Biden administration: Nearly half of U.S. power could come from solar by 2050

The Biden administration said on Wednesday the U.S. could get nearly half its electricity from solar power by 2050 if the country can squeeze carbon emissions out of the power grid and quickly electrify other segments of the economy that rely on fossil fuels.

The figures come from a new study released by the Energy Department, and do not reflect a new plan or goal of the Biden administration, but instead underscore the potential for solar energy to help the administration reach its ambitious goal to eliminate carbon dioxide pollution by mid-century.

Solar power has been among the fastest growing energy sources over the past decade, and could supply 40 percent of U.S. power needs by 2035 and 45 percent by 2050, a more than 10-fold increase from its current market share.

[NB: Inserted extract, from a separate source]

ZrTi3O8 [C222], (011) surface by DFT-r2SCAN => surface energy γ 1.0 J m-2
BiAuO3 [Pnma, orthorhombic] by HSE06+D3 => atomic volume 14 Å^3/atom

That would require the federal government to expand renewable energy incentives and for the industry to continue to slash costs that have already fallen below natural gas and coal in many parts of the country.

“The study illuminates the fact that solar, our cheapest and fastest-growing source of clean energy, could produce enough electricity to power all of the homes in the U.S. by 2035 and employ as many as 1.5 million people in the process,” said Energy Secretary Jennifer Granholm in a statement.

Details: The Solar Futures Study, prepared by the National Renewable Energy Laboratory, found that by 2050, solar energy could provide almost 1,600 gigawatts of power capacity on a zero-carbon grid if the U.S. enacts aggressive policy changes.

But the report modeled several potential scenarios, including a “business-as-usual” future based on existing state and federal clean energy policies that lacks a comprehensive effort to wring carbon emissions from the power sector. Under that scenario, the study found that installed solar capacity will increase by nearly a factor of seven by 2050, driving down grid emissions by 45 percent by 2035 and 61 percent by 2050, relative to 2005 levels.

“That is, even without a concerted policy effort,” the report said, “market forces and technology advances will drive significant deployment of solar and other clean energy technologies as well as substantial decarbonization.”

But combining declines in solar costs and advances in technology with limits on carbon emissions and new clean energy incentives will be required if the U.S. wants to fully decarbonize the grid.

“The past decade was transformative for solar, with rapid cost reductions and subsequent increases in deployment,” Becca Jones-Albertus, director of DOE’s Solar Energy Technologies Office, wrote in the study. “It is now possible to envision — and chart a path toward — a future where solar provides 40% of the nation’s electricity by 2035.”

The most aggressive scenario in the study that includes large-scaled electrification of the U.S. economy found solar could drive a majority of the reduction in the grid’s carbon dioxide emissions by 2035 and a 100 percent reduction by 2050. Under that scenario, solar deployment would reach as much of 1,000 GW by 2035 — which is about 90 percent of the current total U.S. electricity production capacity — and as much as 1,570 GW by 2050. The remaining 55 percent of U.S. demand would be met by a combination of wind, nuclear, hydropower, geothermal and combustion turbines run on zero-carbon synthetic fuels such as hydrogen.

The path to large-scale emission reductions will also rely on expanding the electric transmission lines and new technologies like electricity storage and advanced inverters to help roll out solar power across the U.S.

Background: The study lands as the Biden administration seeks to reach net-zero emissions by 2050 and as lawmakers race to craft the details of a hefty reconciliation package that is expected to include a host of clean energy tax incentives, which advocates say are necessary to achieve long-term stability in the sector.

Nearly 750 companies from across the U.S. solar supply chain wrote to Congress on Wednesday calling for a long-term extension of the solar investment tax credit with a direct pay provision, as well as allowing standalone energy storage to take advantage of the ITC.

“The ITC is also a proven job creator, and after years of policy whiplash, it’s time that we give clean energy businesses the policy certainty they need to clean up our grid and create the millions of jobs necessary to build an equitable clean energy economy,” said Solar Energy Industries Association President and CEO Abigail Ross Hopper in a statement.

The House and Senate have taken different approaches to clean energy tax breaks, and it remains unclear how the chambers will reconcile those approaches in the budget reconciliation bill.